The adage, "When the player is ready, a teacher appears" sums up Coach John Thompson. Mentored by fellow Hall Of Fame coach Red Auerbach, Thompson made his mark at Georgetown University mentoring many great players and future NBA stars like Patrick Ewing, Dikembe Mutombo, Allen Iverson, Alonzo Mourning, and more.
During a coaching career that spanned more than 27 years, the defensive-minded Thompson clutched 596 wins in his back pocket, much like his trademark white towel, en route to 24 consecutive NCAA postseason appearances. Within this time period, he applied his patented full court pressure on not just the Big East, but every decorated program in Division I men's basketball.

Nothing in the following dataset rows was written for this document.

| compound | symmetry | case | theory | remark | result | experiment |
|---|---|---|---|---|---|---|
| Hf2VNiSi4 | Pm | - | PET-OMat-S (machine-learned potential) | - | formation enthalpy -0.41 eV per atom | - |
| SnAl2GeO6 | R3 | +2.4% biaxial strain in the (0001) plane | DFT (PBEsol) | - | atomic volume 10.6 A^3/atom | - |
| CaC2-type barium peroxide | - | - | MACE-MPA-0 (machine-learned potential) | - | atomic volume 17.4 A^3/atom | volume 16.33 Å³/atom (diffraction) |
| InGaN2 | P4/mmm | with the lattice vectors of InScN2 | DFT (PBEsol) | - | bulk elastic modulus 139 GPa | - |
| PdPBr | P2_12_12_1 | ε_biax = -0.5% in the (100) plane | DFT (PBE) | - | computed direct band gap 0.324 eV | - |
| BaSrFeBiO6 | F-43m | - | DFT (PBEsol) | not the ground state | magnetization M 0.30 Bohr magnetons per atom | - |
| CoCu | P6_3/mmc | ε_biax = +1.5% in the (0001) plane | AM05 | - | magnetization M 0.76 Bohr magnetons per atom | - |
| potassium hexafluorotitanate | P-3m1 | +4.5% [11-20]/[1-100] shear strain | DFT (PBEsol) | doubtful | effective mass of electrons 9.16 mₑ | - |
| InAlO3 | R32 | - | hybrid DFT (HSE06) | - | computed direct band gap 4.541 eV | - |
| WMoS4 | - | freestanding sheet | DFT (PBE) | - | ionization energy 5.81 eV | - |
| Fe2SbTe | P-6m2 | uniaxially strained by +1.6% along [0001] | DFT (PBEsol) | - | atomic volume 16.9 A^3/atom | - |
| Pb2TeS | Fmmm | under 4 GPa | DFT (PBEsol) | - | atomic volume 25.6 A^3/atom | - |
| Pb2SnTiO6 | P4/mmm | - | hybrid DFT (HSE06) | - | computed direct band gap 3.027 eV | - |
| cubic potassium niobate | - | ε_biax = -1% in the (001) plane | LAK | - | atomic volume 12.8 A^3/atom | unstrained KNbO3 (P4mm): volume 12.98 Å³/atom (diffraction) |
| FeCo7 | Fmmm | ε_biax = -2% in the (010) plane | EAM (force field) | - | strain energy per atom 3.847 meV/atom; mean in-plane stress σ_∥ (positive = tensile) -3.222 GPa | - |
| LaScSb2O6 | R3m | - | SevenNet-0+D3(BJ) (machine-learned potential) | - | polycrystalline shear modulus in the Voigt-Reuss-Hill approximation 13.05 GPa; E_VRH 36.50 GPa; Poisson's ratio (Voigt–Reuss–Hill average) 0.398; isotropic aggregate V_P 3.986 km s⁻¹; transverse wave speed c_T in a polycrystalline solid 1.640 km s⁻¹; Debye temperature Θ_D from the average sound velocity 211.2 K | - |
| manganese(II) bromide | C2/m | under 4.5 GPa | rev-vdW-DF2 | - | lattice constant a 6.398 Å; b-axis length 3.701 Å; lattice parameter c 5.810 Å; theoretical density 5.185 g/cm³; mean nearest-neighbour distance 2.619 Å; shortest Mn–neighbor distance in the first coordination shell 2.619 Å | MnBr2 (hexagonal, P-3m1) at ambient pressure: density 4.39 g/cm³ |
| Cu2In2SnSb | P-4m2 | - | RPBE | - | electronic density of states near the Fermi level (within about 0.2 eV) 0.330 states/eV per atom | - |
| AgSbSSe | R3m | - | MACE-MPA-0 (machine-learned potential) | without LO-TO splitting | highest-frequency Γ mode without LO–TO splitting 340 1/cm | - |
| Y2AlVO7 | Cm | - | SCAN | doubtful | hole effective mass (harmonic mean over directions) 5.990 mₑ | - |
| CdHgSSe | R3m | uniaxially strained by +1.6% along [0001] | HSEsol | - | computed direct band gap 0.639 eV | - |
| SnSi4Ge5 | I-4m2 | - | DFT (PBE) | doubtful: the gap is so narrow that the bands may be inverted | hole effective mass (harmonic mean over directions) 0.090 mₑ | - |
| CoAuSb4 | C2/m | - | vdW-DF2 | - | formation enthalpy 0.36 eV per atom | - |
| MgZn5O6 | R3 | - | PBE+D3(BJ) | - | effective mass of electrons 0.19 mₑ | - |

When Al2SiTe (I-42d) is calculated with r2SCAN+rVV10, the compression modulus is 60 GPa.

PdAg2I6 (P-31m); r2SCAN+rVV10; E_f: -0.16 eV per atom
RbP (P212121); LAK; E_f: -0.53 eV per atom
Pb3RhRb (P6_3/mmc); r2SCAN+rVV10; E_f: -0.16 eV per atom
Gd2NCl2 (P3m1); r2SCAN+rVV10; E_f: -2.24 eV per atom
FeCoCl4 (Imma); r2SCAN+U; E_f: -1.13 eV per atom
kesterite CZGeS (I-4); HSEsol; E_f: -0.61 eV per atom
NbTe2Br6 (P-1); r²SCAN; E_f: -0.73 eV per atom
MnAgF6 (P4/m); r2SCAN+U; E_f: -2.02 eV per atom
Cs2LiFeC6N6 (Fm-3m); r2SCAN+rVV10; E_f: -0.21 eV per atom
Pd2LaGe2 (P4/nmm), no spin; r²SCAN; E_f: -0.88 eV per atom
AgLi2AsSe4 (I-42m); PBEsol; E_f: -0.47 eV per atom
BiIn2Au2 (P6_3/mmc); r²SCAN; E_f: -0.20 eV per atom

Calculated properties

compound, case, functional, remark, forward intrinsic coercive field (maximum-slope estimate from the switching path) [MV/cm], "backward-switching intrinsic E_c, from the steepest gradient of the energy–polarization path [MV/cm]"
polar orthorhombic (Pca21) HfO2 with Ca on 3.12% of the cation sites and compensating vacancies on 1.56% of the O sites, "(111) film at +2% biaxial strain, one quasi-random Hf31CaO63 cell, uniform polarization reversal through the tetragonal structure", DFT-PBEsol, "the same calculation in r2SCAN+rVV10 missed its lab check; the tetragonal structure is no minimum here, so the path may pass by others; real films switch at far lower fields", 11.8, 8.4
"GaN (wurtzite), Sr content 8.33% and Zr content 8.33% of cation sites", "stress-free, one quasi-random Ga40Sr4Zr4N48 cell, uniform polarization reversal through the layered hexagonal structure", DFT-PBEsol, the same calculation in r2SCAN+rVV10 missed its lab check; real films switch at far lower fields, 32.3, 28.8
wurtzite Al0.75Sc0.25N with Zn on 8.33% of the cation sites and O on 8.33% of the anion sites, "stress-free, one quasi-random Al32Sc12Zn4N44O4 cell, uniform polarization reversal through the layered hexagonal structure", DFT (r2SCAN), the same calculation in r2SCAN+rVV10 missed its lab check; real films switch at far lower fields, 18.7, 17.5
polar orthorhombic Hf0.5Zr0.5O2 (space group 29) with cation-site Ca at 3.12% and compensating O vacancies on 1.56% of the O sublattice, "(111) film at -1% biaxial strain, one quasi-random Zr16Hf15CaO63 cell, uniform polarization reversal with oxygen crossing the cation planes, through Pbcm", DFT-PBEsol, the same calculation in r2SCAN+rVV10 missed its lab check; real films switch at far lower fields, 18.3, 17.5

FeRhO4 (space group I41md) / r2SCAN (remark: doubtful) / formation energy: -1.1 eV atom⁻¹
low-temperature monoclinic BaBiO3 (space group P21/c, monoclinic) / MACE-MPA-0 (machine-learned potential) / formation energy: -2.0 eV atom⁻¹
tetragonal Ti2GeAs3 (space group P-4m2, tetragonal) / r2SCAN / formation energy: -0.6 eV atom⁻¹
orthorhombic Cs3KRb2Se6 (space group Imm2, orthorhombic) / r2SCAN (remark: doubtful: it includes the strain energy of another functional's geometry) / formation energy: -1.1 eV atom⁻¹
First-principles data

1. silanol-terminated SiO2 (α-cristobalite, (101) face) with 4.9 single ≡Si–OH sites per nm², Si atom (in C2H7OSi; bonded to O and 2 C, and to O of the surface) of the adsorbed product of the step O-SiMe2(NMe2)* + H2O → O-SiMe2(OH)* + HNMe2 (earlier: SiMe2(NMe2)2 binds at O-H and loses NMe2 as HNMe2), surface coverage 0.61 nm⁻²: r²SCAN ΔSCF on r²SCAN+rVV10 geometries (remark: not checked against measurements; the product may have lower forms) core-level Si 2p3/2 binding-energy shift (relative to Si bonded to 2 N and 2 C in gaseous SiMe2(NMe2)2) 1.30 eV, initial-state part of the Si 2p3/2 shift (relative to Si bonded to 2 N and 2 C in gaseous SiMe2(NMe2)2) 1.47 eV, final-state (screening) part of the Si 2p3/2 shift (relative to Si bonded to 2 N and 2 C in gaseous SiMe2(NMe2)2) -0.17 eV
2. bare Ru(0001) surface, Si atom (bonded to 3 Ru of the surface) of reacted SiH2I2 (split into Si (on Ru), 2 × H (on Ru) and 2 × I (on Ru)), surface coverage 0.99 nm⁻²: r²SCAN ΔSCF on r²SCAN+rVV10 geometries (remark: not checked against measurements; other products may be lower) core-level Si 2p3/2 binding-energy shift (relative to Si bonded to 2 H and 2 I in gaseous SiH2I2, after adding the adsorbate-free surface's work function) -4.55 eV, initial-state part of the Si 2p3/2 shift (relative to Si bonded to 2 H and 2 I in gaseous SiH2I2, after adding the adsorbate-free surface's work function) -1.12 eV, final-state (screening) part of the Si 2p3/2 shift (relative to Si bonded to 2 H and 2 I in gaseous SiH2I2, after adding the adsorbate-free surface's work function) -3.43 eV
3. α-Al2O3 (0001) (hydroxylated, bridging OH: 15.3 nm⁻²), Si atom (in Cl3Si; bonded to 3 Cl, and to O of the surface) of the adsorbed product of the step O-H* + SiCl4 → O-SiCl3* + HCl, surface coverage 0.73 nm⁻²: r²SCAN ΔSCF on r²SCAN+rVV10 geometries (remark: not checked against measurements; the product may have lower forms) core-level Si 2p3/2 binding-energy shift (relative to Si bonded to 4 Cl in gaseous SiCl4) -2.43 eV, initial-state part of the Si 2p3/2 shift (relative to Si bonded to 4 Cl in gaseous SiCl4) -1.64 eV, final-state (screening) part of the Si 2p3/2 shift (relative to Si bonded to 4 Cl in gaseous SiCl4) -0.79 eV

Winning was always a central theme for Coach Thompson. Check his stats. A winning percentage of 714 out of those 596 victories. He led the Hoyas to a 14 year string of consecutive big dance appearances from 1979–1992, earning him Final Four dates in 1982, 1984 (National Champ), and 1985.
It should be noted that Thompson, the first African-American coach to win a national title, very well could have had a three-peat. The Thompson-led Hoyas had a heart-wrenching loss in 1982 to a UNC team that featured a young Michael Jeffrey Jordan, front-court studs James Worthy and Sam Perkins. After trumping Hakeem Olujaween and the University of Houston for the title in 1984, they narrowly lost to the underdog Villanova Cats in the title game in '85. Win or lose, Georgetown had that Leroy glow. Much like Michael Jackson, Coach Thompson's Hoyas were always dangerous.
Thompson won seven Coach of the Year plaques during his award tour. And with good reason. Thompson encouraged all his young stars to go the distance on both ends of the floor. His legacy was with the players. Coaching was and will always be his crowning moment.